- Task brief -
Nothing but the line holding "energy of cohesion: 4.96 eV atom⁻¹" and the lines after it, through the end of the records, should be set down, each exactly as it is.

- Records shown -

Crystal  Case  Theory  Remark  In 3d core-level binding energy shift relative to the In average in the defect-free film [eV]
amorphous InGaZnO₄ cooled from the melt at 3 K/ps  In atom (neighbours O at 2.03, 2.13, 2.16, 2.22 and 2.29 Å; nearest metal Zn at 3.07 Å; 2.91 Å from the defect) at interstitial H (charge +1; as a hydroxyl; nearest metals Zn at 2.4 Å, Zn at 2.4 Å, In at 2.6 Å, Zn at 2.7 Å and In at 2.9 Å)  HSE06 ΔSCF on r2SCAN geometries  not checked against measurements; a learned potential made the glass; without the cell's charged background, about 0.2 eV higher per unit of positive charge  0.30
Simulation summary

Q: What does transition-state theory on HSE06-D3(BJ)//r2SCAN+rVV10 give for the reaction O-H* + Ru(EtCp)2 → O-Ru(EtCp)* + EtCpH (Ru(EtCp)2 = bis(ethylcyclopentadienyl)ruthenium) at a full inhibitor layer of 3-hexyne (bound by hexyne + H* → C6H11*; 2.5 per nm²) on a-HfO2 with a surface OH coverage of 6.7 per nm² (supercell area 1.19 nm², p_gas = 10 Pa) (remark: not checked against measurements; from a constrained structure, not a true saddle; one patch of a glass that a learned potential made; with estimated vibrations)?
A: The log10 of the net rate per site in s⁻¹, ignoring competing reactions (150 °C) is -28.5, the log10 of the net rate per site in s⁻¹, ignoring competing reactions (250 °C) is -23.4 and the log10 of the net rate per site in s⁻¹, ignoring competing reactions (350 °C) is -19.9.

Q: What does transition-state theory on ωB97M-V//r2SCAN+rVV10 give for the reaction O-H* + RuCpEt(CO)2 → O-Ru(C5H5)(CO)2* + C2H6 (RuCpEt(CO)2 = dicarbonyl(cyclopentadienyl)(ethyl)ruthenium) on a-Al2O3 with a surface OH coverage of 7.2 per nm² (supercell area 1.11 nm², p_gas = 10 Pa) (remark: r2SCAN+rVV10 missed its lab check on sticking probabilities; includes a surface proton's move; one patch of a glass that a learned potential made; the saddle may be that of another motion; the slab has a lower form; with estimated vibrations)?
A: The log10 of the net rate per site in s⁻¹, ignoring competing reactions (150 °C) is -10.5, the log10 of the net rate per site in s⁻¹, ignoring competing reactions (250 °C) is -8.9, the log10 of the net rate per site in s⁻¹, ignoring competing reactions (350 °C) is -7.7 and the log10 of the net rate per site in s⁻¹, ignoring competing reactions (450 °C) is -6.9.

Task: estimate the transition-state theory on ωB97M-V//r2SCAN+rVV10 result for the reaction O-H* + Zr(NMe2)4 → O-Zr(NMe2)3* + HNMe2 (Zr(NMe2)4 = tetrakis(dimethylamido)zirconium) on SiOCH model surface of methylated a-SiO2 (2.8 Si-CH3/nm², 1.4 OH/nm²) (supercell area 1.45 nm², p_gas = 10 Pa) (remark: r2SCAN+rVV10 missed its lab check on sticking probabilities; an upper limit; no saddle was found; one patch of a glass that a learned potential made; the slab may have a lower form).
Answer: log10 of the net rate per site in s⁻¹, ignoring competing reactions (150 °C) 4.2, log10 of the net rate per site in s⁻¹, ignoring competing reactions (250 °C) 4.1, log10 of the net rate per site in s⁻¹, ignoring competing reactions (350 °C) 4.1 and log10 of the net rate per site in s⁻¹, ignoring competing reactions (450 °C) 4.1

Q: What does transition-state theory on optB88-vdW//r2SCAN+rVV10 give for the reaction Hf(NMe2)4 → C8H23HfN4* + H* (by C-H scission; Hf(NMe2)4 = tetrakis(dimethylamido)hafnium) at a full inhibitor layer of 1,3-dimethylimidazol-2-ylidene (bound by IMe → C5H7N2* + ½ H2; 3.8 per nm²) on clean Ru(0001) surface (supercell area 1.57 nm², p_gas = 10 Pa) (remark: not checked against measurements; a higher saddle may lie on the way; a product has no bond to the surface, and might desorb; with estimated vibrations)?
A: The log10 of the net rate per site in s⁻¹, ignoring competing reactions (150 °C) is -31.3, the log10 of the net rate per site in s⁻¹, ignoring competing reactions (250 °C) is -26.6 and the log10 of the net rate per site in s⁻¹, ignoring competing reactions (350 °C) is -23.3.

At the r²SCAN on HSE06 geometries level, a F substitutional on C neighboring the Si vacancy in 4H-carborundum (4H polytype, charge -2, spin 1/2, on the hexagonal site of Si and the quasi-cubic site of C, about C1 symmetry, nucleus: C with 3 Si at 1.78 to 1.79 Å, 3.35 Å from the atom with the most spin) (remark: in a test radical the isotropic part was over 25% off the all-electron value) shows an isotropic ¹³C hyperfine coupling constant of 25.9 MHz and a ¹³C anisotropic hyperfine parameter b (A∥ = a + 2b) of 6.50 MHz.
DFT results

LaIrGe2 [Cmcm], (001) slab, 4.4 Å film; r²SCAN; nearest-neighbor distance averaged over all atoms 2.630 Å; height difference between the highest and lowest nuclei in the film 2.980 Å; min. internuclear distance 2.461 Å
Rb2AgCoCl6 [P-3m1]; N12-SX; computed band gap Eg 2.74 eV
BaZn2InSn, thin film exposing the (100) face, about 9 Å thick (on the ordered crystal's own axes), with Ag for the outermost In; GGA-PBEsol; nearest-neighbor distance averaged over all atoms 2.825 Å; vertical height h between the lowest and highest atoms 7.190 Å; substituent–host nearest-neighbor distance in the film 2.674 Å
Fe4Co [Fmmm], (010) slab, 7.9 Å film; r2SCAN+rVV10; density of states N(E) averaged over approximately EF ± 0.2 eV 0.722 states/eV per atom; spin polarisation near the Fermi level -61.83 %; maximum spin magnetic moment on a single atom 3.024 Bohr magnetons
Nb3Ir [Pm-3n], Cu substituting for Ir, 1 in 8; r²SCAN; unit-cell parameter a 5.144 Å; doped-site bond distance d_avg, averaged over the 12 nearest neighbours 2.875 Å; relative change in mean atomic volume -0.294 %
TiNb5Ge3 [R3]; r²SCAN; atomic volume 18.2 Å^3/atom
Co3Pt2Ni3 [P-4m2], neutral Pt-on-Co antisite (next to 2 Co, 6 Ni and 4 Pt), 32-atom cell, from the pure elements; MACE-MPA-0 (machine-learned potential); energy of formation 0.05 eV
MgTaRuIr [F-43m]; GGA-PBEsol; Voigt–Reuss–Hill shear modulus 124.9 GPa; Hill Young's modulus EH 317.8 GPa; second-order elastic constant C11 390.5 GPa; second-order elastic constant C12 154.3 GPa; second-order elastic constant C44 129.6 GPa; isotropic Poisson ratio (VRH) 0.273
Calculated properties

| Crystal | Space group | System | Method | V/N [Å³ per atom] | measured |
|---|---|---|---|---|---|
| antifluorite Rb2S | Fm-3m | -1.6% biaxial strain in the (001) plane | SevenNet-0 (machine-learned potential) | 39.3 | unstrained Rb2S (Fm-3m): volume 37.31 Å³/atom (diffraction) |
| dolomite CaMgC2O6 | R-3 | at 9 GPa | PBE | 10.2 | CaMgC2O6 (R-3) at ambient pressure: volume 10.65 Å³/atom (diffraction) |
| wurtzite magnesium selenide | - | - | LDA | 25.3 | - |
| PbTiO3 | P4mm | +2.25% biaxial strain in the (001) plane | PBEsol | 12.5 | unstrained PbTiO3 (P4mm): volume 12.67 Å³/atom (158 K, diffraction) |
| SrGaGeH | P3m1, No. 156 | - | WC | 18.8 | - |
| fluorite-type PtGa2 | - | - | PBE | 18.1 | volume 17.21 Å³/atom (diffraction) |
| lithium oxide (Li2O) | Fm-3m, No. 225 | 2 GPa | PBEsol | 7.9 | Li2O (Fm-3m) at ambient pressure: volume 8.22 Å³/atom (diffraction) |
| InAlN2 | R3m | - | LDA | 12.6 | - |
| zinc-blende indium arsenide | - | - | PBE | 29.6 | volume 27.79 Å³/atom (diffraction) |
| HfTaNb2C4 | I-4m2, No. 119 | - | r2SCAN | 11.5 | - |
| wurtzite aluminum phosphide | - | - | LDA | 20.0 | - |
| silver metasilicate (Ag2SiO3) | Cmcm, No. 63 | - | PBEsol | 14.2 | Ag2SiO3 (P212121): volume 13.35 Å³/atom (diffraction) |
Within r2SCAN meta-GGA, monoclinic K6Si2O7 (P2_1/c) (at 8 GPa) is found to have a cell length a of 6.135 Å, a unit cell dimension b of 8.614 Å, a lattice constant c of 10.33 Å, a ρ_calc of 2.981 g cm⁻³, a mean nearest-neighbour distance of 1.994 Å and a shortest center-to-vertex distance in the K coordination polyhedron of 2.510 Å.
Cd3SeTe2 (P3m1) (+1% uniaxial strain along [1-100]) was studied in PBE0@PBE, where its calculated minimum direct band gap equals 1.571 eV.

First-principles data

We ran DFT (PBE) on TiNbO4 [I-4m2] and found that its magnetic moment per atom is 0.10 μB/atom.
When CuPt-ordered In2PAs [R3m] is calculated with DFT (PBE) (remark: doubtful: the gap is so narrow that the bands may be crossed or inverted), the calculated bandgap energy is 0.02 eV.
Calculated properties

Q: What does r2SCAN give for Mg2GaPN4 [Pmn21]?
A: The switching energy barrier ΔE (upper limit) is 336 meV/atom, the upper limit on the intrinsic ferroelectric switching field Esw is 65.3 MV/cm and the energy of the nonpolar reference structure relative to the polar phase is 336 meV/atom.

Q: What does r2SCAN give for GaSc3S6 [Cmc2_1, no. 36]?
A: The switching energy barrier ΔE (upper limit) is 152 meV/atom, the polar well depth ΔE per atom (upper bound) is 123 meV/atom, the upper limit on the intrinsic ferroelectric switching field Esw is 272 MV/cm and the energy of the nonpolar reference structure relative to the polar phase is 123 meV/atom.

Q: What does r2SCAN give for AlBi3O6 [Cmc2_1, no. 36]?
A: The switching energy barrier ΔE (upper limit) is 303 meV/atom, the polar well depth ΔE per atom (upper bound) is -4.0 meV/atom, the upper limit on the intrinsic ferroelectric switching field Esw is 534 MV/cm and the energy of the nonpolar reference structure relative to the polar phase is 193 meV/atom.

Task: estimate the r2SCAN result for Ca4OCl6 [P6_3mc, no. 186].
Answer: switching energy barrier ΔE (upper limit) 169 meV/atom, polar well depth ΔE per atom (upper bound) 169 meV/atom, upper limit on the intrinsic ferroelectric switching field Esw 296 MV/cm and energy of the nonpolar reference structure relative to the polar phase 169 meV/atom

Q: What does r2SCAN give for AgSeF5 [Cc, no. 9]?
A: The switching energy barrier ΔE (upper limit) is 130 meV/atom, the polar well depth ΔE per atom (upper bound) is 130 meV/atom and the energy of the nonpolar reference structure relative to the polar phase is 130 meV/atom.

Q: What does r2SCAN give for CsNa2Be6(BO3)5 [C2]?
A: The switching energy barrier ΔE (upper limit) is 307 meV/atom, the upper limit on the intrinsic ferroelectric switching field Esw is 146 MV/cm and the energy of the nonpolar reference structure relative to the polar phase is 307 meV/atom.

Task: estimate the r²SCAN+U result for La3YFe4O12 [Pm].
Answer: switching energy barrier ΔE (upper limit) 57.4 meV/atom, polar well depth ΔE per atom (upper bound) 57.4 meV/atom, upper limit on the intrinsic ferroelectric switching field Esw 204 MV/cm and energy of the nonpolar reference structure relative to the polar phase 57.4 meV/atom

Task: estimate the r2SCAN result for LiSrPO4 [P61].
Answer: switching energy barrier ΔE (upper limit) 146 meV/atom, polar well depth ΔE per atom (upper bound) 35.9 meV/atom, upper limit on the intrinsic ferroelectric switching field Esw 291 MV/cm and energy of the nonpolar reference structure relative to the polar phase 35.9 meV/atom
Simulation summary

formula	functional	result
Sb-for-Si substitution in layer 2 of a-Ti0.50Si0.50/Si interface sample 7 (site 2, NN: 1 Ti + 4 Si)	HSE06 with spin–orbit coupling	energy change on segregation from the bulk -0.86 eV; shift in the Schottky barrier for electrons -0.216 eV
S_Ge at film site 8 of the a-Ti0.62(Si,Ge)0.38/Si0.5Ge0.5 contact (9-fold Ti coordination, sample 3)	r2SCAN	added volume ΔV from the dopant -2.95 Å³; residual energy after dopant removal 0.00062 eV; size of the volume change retained after the dopant is taken out 0.091 Å³
Ru(10-11) GB with O_i at site 2	LDA (SIESTA, on a learned potential's structure, basis: double-ζ polarised, mesh ang: 32, transmission mesh ang: 180)	GB resistance-area product (RA) 0.5349 fΩ m²
Si⁰–Si²⁺–O pathway for silicon migration (entry 28, Si–Si distance of 2.46 Å and Si–O–Si angle of 136°) in model A of the interface between (111) silicon and SiO2 at -2.0% strain	PET-MAD (a learned potential)	formation energy with the atom's chemical potential taken in crystalline Si 2.53 eV; final-state energy relative to the initial state of the hop 0.741 eV
a (10-14) grain boundary in Ru with its roomy atom taken out, in a 2-fold cell	PET-MAD (a learned potential)	E_seg per defect 0.0250 eV; grain-boundary energy γ_GB 2.19 J m⁻²; grain-boundary free volume 0.428 angstrom
S-for-Si substitution in layer 1 of a-Ti0.50Si0.50/Si interface sample 26 (site 4, NN: 4 Ti + 4 Si)	PET-MAD (a learned potential, unrelaxed)	energy change on segregation from the bulk -0.969 eV
Σ9(221) grain boundary in Mo, second form, with its tight atom taken out, in a 2-fold cell	PET-MAD (a learned potential)	E_seg per defect -2.43 eV; grain-boundary energy γ_GB 2.16 J m⁻²; grain-boundary free volume 0.211 angstrom
As-for-Si substitution in layer 1 of a-Co0.50Si0.50/Si interface sample 2 (site 1, NN: 1 Co + 3 Si)	r2SCAN	added volume ΔV from the dopant 4.09 Å³; residual energy after dopant removal 0.00060 eV; size of the volume change retained after the dopant is taken out 0.059 Å³
oxygen on a monolayer of Ir on Ir on Pd(111) at -5% strain	r2SCAN (VASP, free layers: 2, k points: 12, layers: 4, spin orbit: False)	adsorption energy ΔE_O at θ = 1/4 ML -1.63 eV; E_ads(O) from 1/4 to 1/2 ML -1.25 eV; change in work function at a coverage of 1/4 monolayer 0.33 eV; perpendicular stretch frequency ν_⊥ of O adatoms at 1/4 ML 547 1/cm
Rh Σ5(210) GB + V_Rh (tight site, ×2 cell)	r2SCAN (our DFT code, on a learned potential's structure)	GB resistance-area product (RA) 0.468 fΩ m²
a Σ13(134) grain boundary in Mo with S in hole 1 and S for its tight atom	LDA (SIESTA, on a learned potential's structure, single-ζ)	GB resistance-area product (RA) 1.280 fΩ m²
H3Si–PH2 bond insertion by SiHF	ωB97M-V (PySCF, def2-TZVPD)	binding energy of the pre-reaction complex 48.87 kJ mol⁻¹; insertion barrier relative to separated reactants 19.35 kJ mol⁻¹; ΔE_rxn -178.64 kJ mol⁻¹
reaction HF + F2(H3C)Si–OCF3 → products	OrbMol (a learned potential, on PBE0 structures)	activation barrier 0.965 eV; energy change of the reaction -0.444 eV
As hopping along Si⁰-Si²⁺-O at a Si(001)/SiO2 interface, model A (entry 32: Si-Si 2.36 Å, Si-O-Si 142°) at -7.5% strain	HSE06 (VASP, on relaxed structures, arrangements: 3)	formation energy with the atom's chemical potential taken in crystalline Si 3.06 eV; final-state energy relative to the initial state of the hop 0.772 eV
Σ = 11 (113) boundary in iridium with phosphorus segregated to the large-volume substitutional site	LDA (CP2K, on a learned potential's structure)	GB resistance-area product (RA) 1.236 fΩ m²
As for Ge in the film (site 2, with 4 Ti, 1 Ge and 1 Si as neighbours) at a contact of amorphous Ti0.62(Si,Ge)0.38 on Si0.5Ge0.5, sample 2	r2SCAN (VASP, relaxed, force limit: 0.01)	energy change on segregation from the bulk -1.34 eV; shift in the Schottky barrier for electrons -0.0623 eV; added volume ΔV from the dopant -1.31 Å³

First-principles data

Sc4Zr3O12 [P-1]
functional: r2SCAN meta-GGA
D_calc: 4.81 g/cm^3
energy relative to competing phases: 21 meV atom⁻¹
energy of cohesion: 7.31 eV atom⁻¹

wurtzite MgTe [P6₃mc, no. 186]
functional: r2SCAN meta-GGA
V/N: 34 A^3/atom
measured: volume = 33.00 Å³/atom (diffraction)

osarsite (OsAsS) [P2₁/c, no. 14]
functional: HSE06 hybrid DFT
magnetic moment: 0.0 μ_B/atom

GaBO₃ [P2₁, no. 4]
functional: r2SCAN meta-GGA
high-frequency dielectric constant ε∞ (r2SCAN): 3.02

orthorhombic CaSnO₃
functional: r2SCAN meta-GGA
V/N: 12 A^3/atom
measured: volume = 12.42 Å³/atom (diffraction)

Li₆Ag₃Sn [P4/mmm, no. 123]
functional: r2SCAN meta-GGA
formation energy per atom: -0.2 eV atom⁻¹

TcAl₂ [P6₂22, no. 180]
functional: r2SCAN meta-GGA
D_calc: 5.90 g/cm^3
energy relative to competing phases: 39 meV atom⁻¹
energy of cohesion: 4.96 eV atom⁻¹
Fermi-level density of states: 0.62 per eV per atom

wurtzite ZnO [P63mc]
functional: r2SCAN meta-GGA
piezoelectric d coefficient for hydrostatic loading: 0.1 pC/N
minimum principal piezoelectric strain coefficient for a field along the polar axis: -5.9 pC/N
maximum shear-mode piezoelectric charge coefficient: 16.7 pC/N
maximum thickness-shear electromechanical coupling coefficient k²: 14.4 %
sensor FOM (clamped thin film): 14.1 GV/m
HSE06 hybrid DFT run on LiBC4O8 (Pnma, orthorhombic) finished: calculated electronic band gap = 5.27 eV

- Task solution -
energy of cohesion: 4.96 eV atom⁻¹
Fermi-level density of states: 0.62 per eV per atom

wurtzite ZnO [P63mc]
functional: r2SCAN meta-GGA
piezoelectric d coefficient for hydrostatic loading: 0.1 pC/N
minimum principal piezoelectric strain coefficient for a field along the polar axis: -5.9 pC/N
maximum shear-mode piezoelectric charge coefficient: 16.7 pC/N
maximum thickness-shear electromechanical coupling coefficient k²: 14.4 %
sensor FOM (clamped thin film): 14.1 GV/m
HSE06 hybrid DFT run on LiBC4O8 (Pnma, orthorhombic) finished: calculated electronic band gap = 5.27 eV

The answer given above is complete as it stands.